Suppose a person is raising a stone upwards against the force of gravity. The common methodology that is followed is this: Since gravity pulls by $mg$ force,the person has to put $mg$ force in opposite direction to make the stone move with constant velocity making the external work of agent $mgh$. But here is a doubt of mine. Since a person is holding the stone,there must be a normal reaction between the palm of the hand and stone. Now, the forces acting on stone are gravity $mg$,normal reaction $N$ and force of agent $F$,so the required equation should be $N+F=mg$. I don't know why normal reaction is taken into account in normal methodology. Or i am being wrong somewhere?

Answer 1

The normal force between the hand and the stone is the same thing as the "force of agent".

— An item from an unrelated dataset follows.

orthorhombic Zr₃GaO (space group Cmcm), compare: mixture / BEEF-vdW against the same mixture relaxed again / formation energy from competing phases (BEEF-vdW) -1 meV atom⁻¹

"Normal force" is just a blanket term that applies to the component of the force of interaction between two surfaces that is perpendicular to the surfaces at the point of contact. So the "force if agent" in your case is a normal force, but putting both $N$ and $F$ is double counting the single force the person exerts on the rock.

Answer 2

@Biophysicist is right. I am adding some more points to clarify your doubt. The basic concept is that the Normal Reaction force is electromagnetic in nature, i.e., it arises due to interaction at the atomic/subatomic level. It can not simply be calculated by any predefined equation like $\frac{kq_1q_2}{r^2}$ unlike gravitational force. Gravitational force can be calculated using a predefined equation like $\frac{Gm_1m_2}{r^2}$. The $mg$ is actually $m(\frac{GM_{earth}}{R_{earth}^2})$. I want to clarify one misconception that $N = mg$ because of action reaction pair. It is not true. The hidden piece of information in Newton's 3rd law is that the action and reaction forces must be of same nature. Electromagnetic force and gravitational force are not of same nature. Hence $N$ and weight are not action reaction pairs. Rather, the force exerted by earth on stone and the force exerted by stone on earth are action reaction pairs. $N$ is named normal reaction because it is due to contact force between two surfaces. So, contact force exerted by stone on ground and normal reaction exerted by ground on stone are action reaction pairs. Now, coming back to calculating $N$. $N$ can be calculated by observing the state of the object. When the stone is kept on the ground, we can observe that it is in rest. So, we can tell "no matter what be the complex molecular/atomic interactions, as I can see the object at rest, the net external force must be $0$ ". The external forces are $N$ (normal reaction on stone from ground) and $mg$ (force exerted on stone by earth). So $N - mg = m(0) = 0$ or $N = mg$. When we lift the stone, we can similarly tell "I don't care about the complicated interactions at atomic level, as I can see the object at motion, the net force must be according to Newton's 2nd law". So, $N - mg = ma$ or $N = m(g+a)$. The term used for this kind of behaviour of $N$ is "self-adjusting" nature. To understand this imagine you and your friend sitting on a bed. Suppose your weight is $50 kgwt$ and that of your friend is $70 kgwt$. Both of you are at rest. If $N$ would be $70$ for you then you would bounce but that does not happen. That's self adjusting nature.

Answer 3

1. What you are saying seems correct to me that there is already the Normal force with the same magnitude as the gravitational force mg on the particle/mass you are lifting. BUT it is only right till the time you hold it. It is justified as long as you hold it(just hold it still in one place, and the mass is not moving). Now, since the acceleration is zero, the only forces acting on the mass you are holding are normal and gravitational.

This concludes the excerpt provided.